• **What the task asks**: Of the material below, the lines to be retyped are those from the line containing "Al 2.616 0.303 5.922" through the line containing "Mn 5.278 9.442 14.009", inclusive; reproduce them exactly.
^^^^^^^^
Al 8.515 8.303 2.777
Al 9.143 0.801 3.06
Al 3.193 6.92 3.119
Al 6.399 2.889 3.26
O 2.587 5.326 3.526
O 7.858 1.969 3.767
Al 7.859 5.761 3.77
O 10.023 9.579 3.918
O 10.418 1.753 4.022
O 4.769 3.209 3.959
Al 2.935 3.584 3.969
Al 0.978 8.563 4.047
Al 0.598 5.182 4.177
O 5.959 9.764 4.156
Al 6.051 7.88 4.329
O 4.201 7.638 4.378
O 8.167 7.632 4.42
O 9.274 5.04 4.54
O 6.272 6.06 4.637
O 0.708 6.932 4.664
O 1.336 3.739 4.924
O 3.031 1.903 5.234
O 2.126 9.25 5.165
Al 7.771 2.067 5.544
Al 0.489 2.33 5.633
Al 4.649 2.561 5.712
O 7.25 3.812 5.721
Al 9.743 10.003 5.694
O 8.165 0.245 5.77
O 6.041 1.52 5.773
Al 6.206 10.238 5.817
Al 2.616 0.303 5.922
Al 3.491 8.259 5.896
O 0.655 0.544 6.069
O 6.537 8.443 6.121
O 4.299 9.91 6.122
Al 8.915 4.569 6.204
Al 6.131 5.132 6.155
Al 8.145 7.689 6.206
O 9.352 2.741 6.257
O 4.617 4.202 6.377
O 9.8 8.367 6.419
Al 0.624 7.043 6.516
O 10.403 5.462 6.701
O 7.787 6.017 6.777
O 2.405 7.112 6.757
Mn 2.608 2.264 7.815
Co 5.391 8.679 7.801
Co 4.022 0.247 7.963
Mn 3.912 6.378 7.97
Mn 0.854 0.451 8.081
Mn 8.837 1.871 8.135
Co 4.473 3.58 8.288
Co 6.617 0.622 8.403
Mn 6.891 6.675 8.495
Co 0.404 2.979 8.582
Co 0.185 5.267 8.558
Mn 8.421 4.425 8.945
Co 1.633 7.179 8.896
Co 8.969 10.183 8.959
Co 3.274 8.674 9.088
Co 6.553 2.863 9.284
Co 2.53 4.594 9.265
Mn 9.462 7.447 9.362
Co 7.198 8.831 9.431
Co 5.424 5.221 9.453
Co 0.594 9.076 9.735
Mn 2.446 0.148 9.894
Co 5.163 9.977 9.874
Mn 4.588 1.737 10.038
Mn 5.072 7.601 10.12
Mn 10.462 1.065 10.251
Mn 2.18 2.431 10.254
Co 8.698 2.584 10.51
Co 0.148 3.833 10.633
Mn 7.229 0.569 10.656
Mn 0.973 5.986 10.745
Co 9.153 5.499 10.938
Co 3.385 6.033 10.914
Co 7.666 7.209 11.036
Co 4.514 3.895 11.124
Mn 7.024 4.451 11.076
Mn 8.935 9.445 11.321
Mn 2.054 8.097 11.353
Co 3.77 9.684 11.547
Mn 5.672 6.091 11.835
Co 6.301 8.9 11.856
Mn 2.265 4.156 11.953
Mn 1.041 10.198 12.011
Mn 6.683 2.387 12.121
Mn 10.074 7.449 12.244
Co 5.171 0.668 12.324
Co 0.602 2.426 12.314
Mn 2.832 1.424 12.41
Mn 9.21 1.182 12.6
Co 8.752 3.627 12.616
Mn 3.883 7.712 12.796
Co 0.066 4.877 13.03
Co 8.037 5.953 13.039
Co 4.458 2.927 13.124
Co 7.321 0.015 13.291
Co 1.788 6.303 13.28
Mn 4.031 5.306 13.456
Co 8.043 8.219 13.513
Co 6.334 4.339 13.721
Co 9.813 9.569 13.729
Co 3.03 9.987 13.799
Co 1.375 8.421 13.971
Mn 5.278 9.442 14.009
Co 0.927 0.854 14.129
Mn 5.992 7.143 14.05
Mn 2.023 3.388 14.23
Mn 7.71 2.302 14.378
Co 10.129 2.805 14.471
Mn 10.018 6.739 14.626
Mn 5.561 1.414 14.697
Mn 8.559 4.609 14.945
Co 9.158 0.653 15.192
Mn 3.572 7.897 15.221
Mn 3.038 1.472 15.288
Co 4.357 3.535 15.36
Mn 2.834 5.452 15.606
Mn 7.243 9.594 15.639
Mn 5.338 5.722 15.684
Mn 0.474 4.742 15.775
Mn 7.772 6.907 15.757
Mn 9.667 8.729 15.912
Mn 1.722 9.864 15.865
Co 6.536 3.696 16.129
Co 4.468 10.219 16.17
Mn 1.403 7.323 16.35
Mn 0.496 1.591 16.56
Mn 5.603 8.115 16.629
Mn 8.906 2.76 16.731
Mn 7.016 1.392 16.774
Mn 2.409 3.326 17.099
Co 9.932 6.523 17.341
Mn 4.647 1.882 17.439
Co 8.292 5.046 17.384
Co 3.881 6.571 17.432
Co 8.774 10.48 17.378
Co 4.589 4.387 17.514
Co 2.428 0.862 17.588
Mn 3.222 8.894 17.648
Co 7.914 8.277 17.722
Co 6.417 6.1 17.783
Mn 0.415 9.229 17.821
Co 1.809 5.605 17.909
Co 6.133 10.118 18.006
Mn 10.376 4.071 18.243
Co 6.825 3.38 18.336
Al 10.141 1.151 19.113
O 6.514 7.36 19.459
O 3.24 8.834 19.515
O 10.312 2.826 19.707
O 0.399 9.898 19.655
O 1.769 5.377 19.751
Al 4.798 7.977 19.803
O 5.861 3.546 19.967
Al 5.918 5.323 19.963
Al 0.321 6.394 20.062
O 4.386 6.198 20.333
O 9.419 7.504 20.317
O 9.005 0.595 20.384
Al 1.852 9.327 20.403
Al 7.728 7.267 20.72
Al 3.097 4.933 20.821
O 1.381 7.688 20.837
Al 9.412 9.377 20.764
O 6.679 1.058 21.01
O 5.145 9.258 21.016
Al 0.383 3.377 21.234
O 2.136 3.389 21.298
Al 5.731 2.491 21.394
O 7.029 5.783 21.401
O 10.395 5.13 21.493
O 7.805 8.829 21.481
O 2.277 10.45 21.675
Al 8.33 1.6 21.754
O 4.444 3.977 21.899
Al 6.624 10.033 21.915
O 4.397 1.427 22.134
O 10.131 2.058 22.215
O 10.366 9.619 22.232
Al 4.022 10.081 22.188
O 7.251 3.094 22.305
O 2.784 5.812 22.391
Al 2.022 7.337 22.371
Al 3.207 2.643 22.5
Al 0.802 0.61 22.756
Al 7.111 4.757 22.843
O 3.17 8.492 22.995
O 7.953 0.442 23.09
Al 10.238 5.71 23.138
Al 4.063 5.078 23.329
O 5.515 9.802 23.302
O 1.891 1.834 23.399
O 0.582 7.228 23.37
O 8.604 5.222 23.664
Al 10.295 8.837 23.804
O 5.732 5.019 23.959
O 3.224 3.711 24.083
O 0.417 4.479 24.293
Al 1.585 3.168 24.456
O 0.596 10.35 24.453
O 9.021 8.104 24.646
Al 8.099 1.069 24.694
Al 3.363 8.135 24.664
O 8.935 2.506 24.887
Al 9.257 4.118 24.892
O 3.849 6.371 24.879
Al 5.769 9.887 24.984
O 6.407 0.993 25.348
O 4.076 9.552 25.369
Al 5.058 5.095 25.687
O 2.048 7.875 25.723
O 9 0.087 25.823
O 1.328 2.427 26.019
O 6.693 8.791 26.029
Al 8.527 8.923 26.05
^^^^^^^^
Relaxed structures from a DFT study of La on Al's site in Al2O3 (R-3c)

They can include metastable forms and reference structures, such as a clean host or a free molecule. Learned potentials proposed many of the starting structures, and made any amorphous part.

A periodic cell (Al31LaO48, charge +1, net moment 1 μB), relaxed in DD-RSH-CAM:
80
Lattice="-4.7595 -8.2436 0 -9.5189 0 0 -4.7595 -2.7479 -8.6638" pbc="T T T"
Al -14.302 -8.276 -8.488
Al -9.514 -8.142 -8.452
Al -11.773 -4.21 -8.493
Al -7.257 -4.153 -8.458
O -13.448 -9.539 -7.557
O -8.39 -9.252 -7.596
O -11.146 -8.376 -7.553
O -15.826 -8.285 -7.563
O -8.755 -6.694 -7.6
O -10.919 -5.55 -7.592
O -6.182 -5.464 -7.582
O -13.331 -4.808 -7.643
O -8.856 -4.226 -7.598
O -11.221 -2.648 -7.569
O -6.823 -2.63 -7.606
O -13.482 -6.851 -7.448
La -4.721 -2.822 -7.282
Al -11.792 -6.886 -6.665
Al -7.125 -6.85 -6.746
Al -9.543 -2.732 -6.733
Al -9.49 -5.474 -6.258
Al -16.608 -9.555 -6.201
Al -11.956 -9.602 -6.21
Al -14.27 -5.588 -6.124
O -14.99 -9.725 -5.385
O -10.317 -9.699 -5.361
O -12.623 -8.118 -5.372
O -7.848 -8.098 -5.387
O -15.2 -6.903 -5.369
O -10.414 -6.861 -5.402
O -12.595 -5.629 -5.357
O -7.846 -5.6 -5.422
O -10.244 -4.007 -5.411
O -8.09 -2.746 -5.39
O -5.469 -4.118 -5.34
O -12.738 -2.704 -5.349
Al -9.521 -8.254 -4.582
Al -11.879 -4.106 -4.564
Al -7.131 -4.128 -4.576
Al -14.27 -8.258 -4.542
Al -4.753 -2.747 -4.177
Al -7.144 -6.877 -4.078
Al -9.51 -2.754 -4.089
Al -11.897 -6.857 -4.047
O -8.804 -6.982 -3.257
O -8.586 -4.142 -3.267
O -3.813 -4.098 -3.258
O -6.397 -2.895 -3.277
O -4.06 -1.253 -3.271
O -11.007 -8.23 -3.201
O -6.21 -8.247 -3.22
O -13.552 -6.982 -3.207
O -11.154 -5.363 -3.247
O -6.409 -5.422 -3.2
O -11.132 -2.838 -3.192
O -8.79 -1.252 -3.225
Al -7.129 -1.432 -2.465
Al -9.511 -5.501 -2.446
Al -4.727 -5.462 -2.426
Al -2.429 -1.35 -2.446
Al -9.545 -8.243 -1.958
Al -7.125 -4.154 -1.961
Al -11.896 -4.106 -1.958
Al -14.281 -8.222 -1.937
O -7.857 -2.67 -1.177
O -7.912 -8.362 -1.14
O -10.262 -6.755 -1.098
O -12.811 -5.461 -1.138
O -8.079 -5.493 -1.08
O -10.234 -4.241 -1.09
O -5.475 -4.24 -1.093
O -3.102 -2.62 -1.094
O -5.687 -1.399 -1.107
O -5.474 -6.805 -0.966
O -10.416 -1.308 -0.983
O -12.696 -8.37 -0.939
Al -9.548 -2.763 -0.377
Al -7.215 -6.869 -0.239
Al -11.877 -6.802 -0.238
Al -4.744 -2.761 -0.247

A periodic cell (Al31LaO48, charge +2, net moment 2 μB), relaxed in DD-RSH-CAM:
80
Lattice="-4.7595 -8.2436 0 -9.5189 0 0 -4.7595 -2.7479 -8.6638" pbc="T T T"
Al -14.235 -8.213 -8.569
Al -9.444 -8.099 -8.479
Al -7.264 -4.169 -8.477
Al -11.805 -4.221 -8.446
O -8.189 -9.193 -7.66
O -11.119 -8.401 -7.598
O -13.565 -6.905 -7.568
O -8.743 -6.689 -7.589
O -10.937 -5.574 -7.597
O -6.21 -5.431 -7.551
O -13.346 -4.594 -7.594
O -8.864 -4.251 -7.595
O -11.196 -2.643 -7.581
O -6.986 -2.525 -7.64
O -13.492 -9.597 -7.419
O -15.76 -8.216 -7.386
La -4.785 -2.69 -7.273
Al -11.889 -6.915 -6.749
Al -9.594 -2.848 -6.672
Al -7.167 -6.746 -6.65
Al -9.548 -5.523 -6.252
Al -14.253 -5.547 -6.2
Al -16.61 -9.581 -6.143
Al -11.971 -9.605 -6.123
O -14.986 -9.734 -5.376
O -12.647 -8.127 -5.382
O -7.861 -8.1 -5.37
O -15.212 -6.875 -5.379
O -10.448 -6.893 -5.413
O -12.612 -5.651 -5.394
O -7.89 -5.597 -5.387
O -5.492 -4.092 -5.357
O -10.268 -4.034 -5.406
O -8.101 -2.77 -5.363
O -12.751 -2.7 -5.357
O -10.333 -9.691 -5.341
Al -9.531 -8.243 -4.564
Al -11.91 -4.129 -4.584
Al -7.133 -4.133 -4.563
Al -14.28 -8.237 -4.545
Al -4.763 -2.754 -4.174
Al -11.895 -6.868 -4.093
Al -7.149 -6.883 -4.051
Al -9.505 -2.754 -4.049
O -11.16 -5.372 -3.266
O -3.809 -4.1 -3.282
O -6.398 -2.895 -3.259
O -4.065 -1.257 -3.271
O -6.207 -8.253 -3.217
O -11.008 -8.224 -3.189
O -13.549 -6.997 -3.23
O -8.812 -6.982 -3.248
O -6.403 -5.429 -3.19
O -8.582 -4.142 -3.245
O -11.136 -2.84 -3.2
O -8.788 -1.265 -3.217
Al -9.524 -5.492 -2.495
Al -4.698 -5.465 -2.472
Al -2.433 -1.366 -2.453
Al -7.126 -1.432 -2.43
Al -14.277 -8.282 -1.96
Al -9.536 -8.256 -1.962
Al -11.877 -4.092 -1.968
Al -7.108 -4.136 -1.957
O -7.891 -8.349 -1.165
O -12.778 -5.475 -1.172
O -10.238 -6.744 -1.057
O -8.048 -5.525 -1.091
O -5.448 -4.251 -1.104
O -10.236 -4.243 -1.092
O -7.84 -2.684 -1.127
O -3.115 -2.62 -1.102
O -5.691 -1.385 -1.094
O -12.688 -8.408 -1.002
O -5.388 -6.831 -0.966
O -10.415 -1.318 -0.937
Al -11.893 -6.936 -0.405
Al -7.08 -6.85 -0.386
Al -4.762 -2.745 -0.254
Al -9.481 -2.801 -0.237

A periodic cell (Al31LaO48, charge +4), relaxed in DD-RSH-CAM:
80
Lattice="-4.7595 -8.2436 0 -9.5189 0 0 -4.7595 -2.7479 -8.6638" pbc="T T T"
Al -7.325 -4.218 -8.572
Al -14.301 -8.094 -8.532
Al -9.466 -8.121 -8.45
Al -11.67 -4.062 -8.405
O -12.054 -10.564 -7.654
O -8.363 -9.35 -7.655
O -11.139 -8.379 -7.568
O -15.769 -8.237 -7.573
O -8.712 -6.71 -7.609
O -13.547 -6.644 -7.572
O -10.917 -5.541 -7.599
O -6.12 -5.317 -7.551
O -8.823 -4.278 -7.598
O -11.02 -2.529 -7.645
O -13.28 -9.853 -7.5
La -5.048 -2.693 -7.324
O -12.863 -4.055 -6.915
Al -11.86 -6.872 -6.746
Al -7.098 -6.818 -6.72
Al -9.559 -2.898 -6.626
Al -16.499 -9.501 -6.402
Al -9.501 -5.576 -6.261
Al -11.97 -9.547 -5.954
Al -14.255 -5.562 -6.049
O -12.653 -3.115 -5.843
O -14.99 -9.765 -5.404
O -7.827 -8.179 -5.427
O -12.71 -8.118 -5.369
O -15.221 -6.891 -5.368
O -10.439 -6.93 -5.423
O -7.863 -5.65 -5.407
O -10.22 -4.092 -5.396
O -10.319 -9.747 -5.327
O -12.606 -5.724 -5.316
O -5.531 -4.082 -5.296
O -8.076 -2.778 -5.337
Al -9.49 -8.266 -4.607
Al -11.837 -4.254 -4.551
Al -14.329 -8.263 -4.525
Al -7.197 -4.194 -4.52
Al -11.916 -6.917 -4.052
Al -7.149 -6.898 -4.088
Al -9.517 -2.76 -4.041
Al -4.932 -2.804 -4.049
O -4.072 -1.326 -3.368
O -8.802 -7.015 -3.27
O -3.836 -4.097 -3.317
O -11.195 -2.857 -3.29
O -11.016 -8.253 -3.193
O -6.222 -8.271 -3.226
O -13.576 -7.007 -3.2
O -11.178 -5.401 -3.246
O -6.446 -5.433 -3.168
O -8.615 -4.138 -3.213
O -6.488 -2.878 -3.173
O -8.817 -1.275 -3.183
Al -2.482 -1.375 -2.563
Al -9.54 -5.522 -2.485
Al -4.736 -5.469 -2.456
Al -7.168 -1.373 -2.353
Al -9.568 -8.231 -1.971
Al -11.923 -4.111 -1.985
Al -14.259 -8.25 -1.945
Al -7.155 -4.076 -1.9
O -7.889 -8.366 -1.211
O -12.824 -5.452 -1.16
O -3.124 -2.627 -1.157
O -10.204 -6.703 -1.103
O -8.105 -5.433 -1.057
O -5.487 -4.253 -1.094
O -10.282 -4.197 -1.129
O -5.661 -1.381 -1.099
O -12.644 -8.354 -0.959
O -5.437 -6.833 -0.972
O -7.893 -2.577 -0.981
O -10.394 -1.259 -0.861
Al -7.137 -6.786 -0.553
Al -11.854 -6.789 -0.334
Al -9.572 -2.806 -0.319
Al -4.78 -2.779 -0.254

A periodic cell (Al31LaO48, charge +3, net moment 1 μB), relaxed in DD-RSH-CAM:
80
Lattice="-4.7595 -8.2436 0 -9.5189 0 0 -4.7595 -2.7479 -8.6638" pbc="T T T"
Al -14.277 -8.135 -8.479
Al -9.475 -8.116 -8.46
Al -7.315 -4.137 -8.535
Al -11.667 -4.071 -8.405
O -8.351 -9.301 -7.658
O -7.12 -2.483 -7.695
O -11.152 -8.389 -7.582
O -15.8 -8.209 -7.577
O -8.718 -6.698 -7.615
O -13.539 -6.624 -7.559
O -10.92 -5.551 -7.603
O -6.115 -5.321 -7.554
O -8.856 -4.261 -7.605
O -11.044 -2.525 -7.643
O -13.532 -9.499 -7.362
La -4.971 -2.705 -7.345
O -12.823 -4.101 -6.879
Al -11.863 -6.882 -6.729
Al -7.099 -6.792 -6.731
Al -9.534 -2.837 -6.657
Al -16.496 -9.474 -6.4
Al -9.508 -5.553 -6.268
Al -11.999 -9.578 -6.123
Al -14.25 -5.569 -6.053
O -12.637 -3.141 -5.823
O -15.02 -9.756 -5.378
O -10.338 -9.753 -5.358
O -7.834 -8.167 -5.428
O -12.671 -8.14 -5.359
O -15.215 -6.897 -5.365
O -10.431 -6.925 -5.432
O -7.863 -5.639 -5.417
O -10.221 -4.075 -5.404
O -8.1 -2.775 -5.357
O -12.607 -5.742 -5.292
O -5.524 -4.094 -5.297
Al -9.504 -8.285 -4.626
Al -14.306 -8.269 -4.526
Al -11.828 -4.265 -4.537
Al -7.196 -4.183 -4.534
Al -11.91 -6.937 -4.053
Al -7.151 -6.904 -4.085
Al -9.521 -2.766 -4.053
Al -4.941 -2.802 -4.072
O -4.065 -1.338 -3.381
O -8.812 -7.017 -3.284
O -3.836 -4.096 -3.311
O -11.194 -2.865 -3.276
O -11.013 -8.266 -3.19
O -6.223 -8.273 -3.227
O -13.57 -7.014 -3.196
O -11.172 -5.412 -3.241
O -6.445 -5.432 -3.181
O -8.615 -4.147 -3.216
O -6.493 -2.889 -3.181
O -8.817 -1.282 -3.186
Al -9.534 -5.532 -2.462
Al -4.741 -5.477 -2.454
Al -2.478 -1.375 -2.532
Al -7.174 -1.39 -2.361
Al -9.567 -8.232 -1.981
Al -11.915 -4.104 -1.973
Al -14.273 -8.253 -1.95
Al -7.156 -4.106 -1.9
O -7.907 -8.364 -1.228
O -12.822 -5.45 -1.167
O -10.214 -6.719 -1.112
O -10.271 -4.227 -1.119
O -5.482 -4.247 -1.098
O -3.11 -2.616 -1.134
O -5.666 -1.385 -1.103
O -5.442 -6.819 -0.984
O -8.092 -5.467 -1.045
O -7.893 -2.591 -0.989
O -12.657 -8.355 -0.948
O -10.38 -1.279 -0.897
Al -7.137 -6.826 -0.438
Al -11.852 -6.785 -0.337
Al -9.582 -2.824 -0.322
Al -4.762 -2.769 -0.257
^^^^^^^^
• **Task result**:
Al 2.616 0.303 5.922
Al 3.491 8.259 5.896
O 0.655 0.544 6.069
O 6.537 8.443 6.121
O 4.299 9.91 6.122
Al 8.915 4.569 6.204
Al 6.131 5.132 6.155
Al 8.145 7.689 6.206
O 9.352 2.741 6.257
O 4.617 4.202 6.377
O 9.8 8.367 6.419
Al 0.624 7.043 6.516
O 10.403 5.462 6.701
O 7.787 6.017 6.777
O 2.405 7.112 6.757
Mn 2.608 2.264 7.815
Co 5.391 8.679 7.801
Co 4.022 0.247 7.963
Mn 3.912 6.378 7.97
Mn 0.854 0.451 8.081
Mn 8.837 1.871 8.135
Co 4.473 3.58 8.288
Co 6.617 0.622 8.403
Mn 6.891 6.675 8.495
Co 0.404 2.979 8.582
Co 0.185 5.267 8.558
Mn 8.421 4.425 8.945
Co 1.633 7.179 8.896
Co 8.969 10.183 8.959
Co 3.274 8.674 9.088
Co 6.553 2.863 9.284
Co 2.53 4.594 9.265
Mn 9.462 7.447 9.362
Co 7.198 8.831 9.431
Co 5.424 5.221 9.453
Co 0.594 9.076 9.735
Mn 2.446 0.148 9.894
Co 5.163 9.977 9.874
Mn 4.588 1.737 10.038
Mn 5.072 7.601 10.12
Mn 10.462 1.065 10.251
Mn 2.18 2.431 10.254
Co 8.698 2.584 10.51
Co 0.148 3.833 10.633
Mn 7.229 0.569 10.656
Mn 0.973 5.986 10.745
Co 9.153 5.499 10.938
Co 3.385 6.033 10.914
Co 7.666 7.209 11.036
Co 4.514 3.895 11.124
Mn 7.024 4.451 11.076
Mn 8.935 9.445 11.321
Mn 2.054 8.097 11.353
Co 3.77 9.684 11.547
Mn 5.672 6.091 11.835
Co 6.301 8.9 11.856
Mn 2.265 4.156 11.953
Mn 1.041 10.198 12.011
Mn 6.683 2.387 12.121
Mn 10.074 7.449 12.244
Co 5.171 0.668 12.324
Co 0.602 2.426 12.314
Mn 2.832 1.424 12.41
Mn 9.21 1.182 12.6
Co 8.752 3.627 12.616
Mn 3.883 7.712 12.796
Co 0.066 4.877 13.03
Co 8.037 5.953 13.039
Co 4.458 2.927 13.124
Co 7.321 0.015 13.291
Co 1.788 6.303 13.28
Mn 4.031 5.306 13.456
Co 8.043 8.219 13.513
Co 6.334 4.339 13.721
Co 9.813 9.569 13.729
Co 3.03 9.987 13.799
Co 1.375 8.421 13.971
Mn 5.278 9.442 14.009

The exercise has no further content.